6.2Terms Applicable to this Code

Covered Securities

Section 202(a)(18) of the Advisers Act and Section 2(a)(3) of the 1940 Act define the term “Security” as follows:

 

[A]ny note, stock, treasury stock, security future, bond, debenture, evidence of indebtedness, certificate of interest or participation in any profit-sharing agreement, collateral-trust certificate, preorganization certificate or subscription, transferable share, investment contract, voting-trust certificate, certificate of deposit for a security, fractional undivided interest in oil, gas or other mineral rights, any put, call, straddle, option, or privilege on any security (including a certificate of deposit) or on any group or index of securities (including any interest therein or based on the value thereof), or any put, call, straddle, option or privilege entered into on a national securities exchange relating to a foreign currency, or in general, any interest or instrument commonly known as a “security” or any certificate of interest or participation in, temporary or interim certificate for, receipt for, guarantee of, or warrant or right to subscribe to or purchase, any of the foregoing.

 

For purposes of this Code, the term “Covered Securities” means all such Securities described above except:

·Securities that are direct obligations of the United States;

 

·Bankers’ acceptances, bank certificates of deposit, commercial paper and high quality short-term debt instruments, including repurchase agreements;

 

·Shares of money market funds; and

 

·Shares of any registered open-end investment company (i.e., mutual funds) so long as Chilton does not act as an investment adviser, sub-adviser or principal underwriter of the fund. See Exhibit 1 for a list of Registered Funds advised by Chilton that are deemed Covered Securities.

 

Although the term “Covered Securities” represents a broad list of investment products, for purposes of this Code the term will most often apply to securities listed on any of the nationally-recognized stock exchanges of the United States (i.e., the New York Stock Exchange, American Stock Exchange, Chicago Stock Exchange, Pacific Stock Exchange, or Philadelphia/Baltimore Stock Exchange, or the National Association of Securities Dealers Automated Quotation (“NASDAQ”) market).

 

For the avoidance of doubt, the term “Covered Securities” specifically includes but is not limited to:

 

·Securities of companies domiciled inside and outside of the United States;

 

·Private placements and restricted securities;

 

·Puts, calls, options including index options, warrants and similar securities that provide a right to acquire or sell equity securities upon exercise or conversion, whether or not such instruments are presently exercisable;

 

·Bank loans, corporate bonds, direct obligations of any city, county, or state of the U.S., direct obligations of any foreign government, trade claims, litigation claims, trust certificates, and securities and obligations of distressed entities;

 

·Debt and equity derivative securities, such as equity swap contracts and credit default swaps for which the underlying reference security would otherwise be a Covered Security hereunder, providing the holder with a synthetic position in an underlying security;

 

·Exchange-traded funds, such as the NASDAQ 100 Index Tracking Stock (ticker “QQQ”) and Standard & Poor’s Depository Receipts (ticker “SPY”);

 

·Trust issued receipts, such as the “HOLDRS” products (e.g., ticker “SMH”); and

 

·Other financial instruments as determined by Chilton in its discretion.

━━━━━━━━━━━━━━━━━━━━

*Exercise instructions:* According to the code terms above, which exhibit lists the Registered Funds advised by Chilton that are deemed Covered Securities, please?

*Data extract:*
━━━━━━━━━━━━━━━━━━━━

First-principles data

ScCuSrTe2S [Cmcm, No. 63] by HSE06 + SOC => undoped carriers of each sign (600 K) 4.2e+15 per cm³, undoped carriers of each sign (900 K) 1.6e+17 per cm³
MgAgAs-type SnAuEr by HSE06 => undoped carriers of each sign (300 K) 7.1e+17 per cm³, undoped carriers of each sign (600 K) 1.2e+19 per cm³, undoped carriers of each sign (900 K) 3.9e+19 per cm³
gamma-erbium trihydride by r²SCAN + SOC (remark: The undoped crystal's own electrons and holes change the coefficient by 10 μV/K or more up to 10¹⁹ per cm³ at 300 K, up to 10²⁰ at 600 K and up to 10²⁰ at 900 K, and the second set's often at heavier doping and lower temperature too. Those values hang on the gap, and on giving electrons and holes the same relaxation time. r2SCAN can close a real gap. In the DFT code and without spin-orbit coupling, HSE06 gives these bands a gap of 0.15 eV) => undoped carriers of each sign (300 K) 1.3e+19 per cm³, undoped carriers of each sign (600 K) 2.7e+19 per cm³, undoped carriers of each sign (900 K) 4.2e+19 per cm³
ZnSnP2 [P-4m2] by HSE06 + SOC => undoped carriers of each sign (600 K) 1.3e+14 per cm³, undoped carriers of each sign (900 K) 1.7e+16 per cm³
As4Se3 [R-3m] by HSE06 + SOC => undoped carriers of each sign (300 K) 7.9e+17 per cm³, undoped carriers of each sign (600 K) 1e+19 per cm³, undoped carriers of each sign (900 K) 3.3e+19 per cm³
CuYBaTe2S [Cmcm, No. 63] by r²SCAN + SOC (remark: The undoped crystal's own electrons and holes change the coefficient by 10 μV/K or more up to 10¹⁹ per cm³ at 900 K, and the second set's often at heavier doping and lower temperature too. Those values hang on the gap, and on giving electrons and holes the same relaxation time. r2SCAN usually makes a gap too narrow. HSE06 gives these bands a gap of 1.06 eV) => undoped carriers of each sign (600 K) 4.2e+16 per cm³, undoped carriers of each sign (900 K) 8.1e+17 per cm³
copper aluminum tin sulfide CuAlSnS4 [Imma, No. 74] by r²SCAN + SOC (remark: The undoped crystal's own electrons and holes change the coefficient by 10 μV/K or more up to 10¹⁸ per cm³ at 600 K and up to 10¹⁹ at 900 K, and the second set's often at heavier doping and lower temperature too. Those values, of which some even have their sign reversed, hang on the gap, and on giving electrons and holes the same relaxation time. r2SCAN usually makes a gap too narrow. HSE06 gives these bands a gap of 1.46 eV) => undoped carriers of each sign (600 K) 7.6e+16 per cm³, undoped carriers of each sign (900 K) 2.2e+18 per cm³
strontium tin selenide SrSnSe2 [Cm, No. 8] by r²SCAN + SOC (remark: The undoped crystal's own electrons and holes change the coefficient by 10 μV/K or more up to 10¹⁸ per cm³ at 600 K and up to 10¹⁹ at 900 K, and the second set's often at heavier doping and lower temperature too. Those values hang on the gap, and on giving electrons and holes the same relaxation time. r2SCAN usually makes a gap too narrow. HSE06 gives these bands a gap of 0.62 eV) => undoped carriers of each sign (300 K) 2.8e+14 per cm³, undoped carriers of each sign (600 K) 1.1e+17 per cm³, undoped carriers of each sign (900 K) 1.1e+18 per cm³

━━━━━━━━━━━━━━━━━━━━

*Exercise result:* Exhibit 1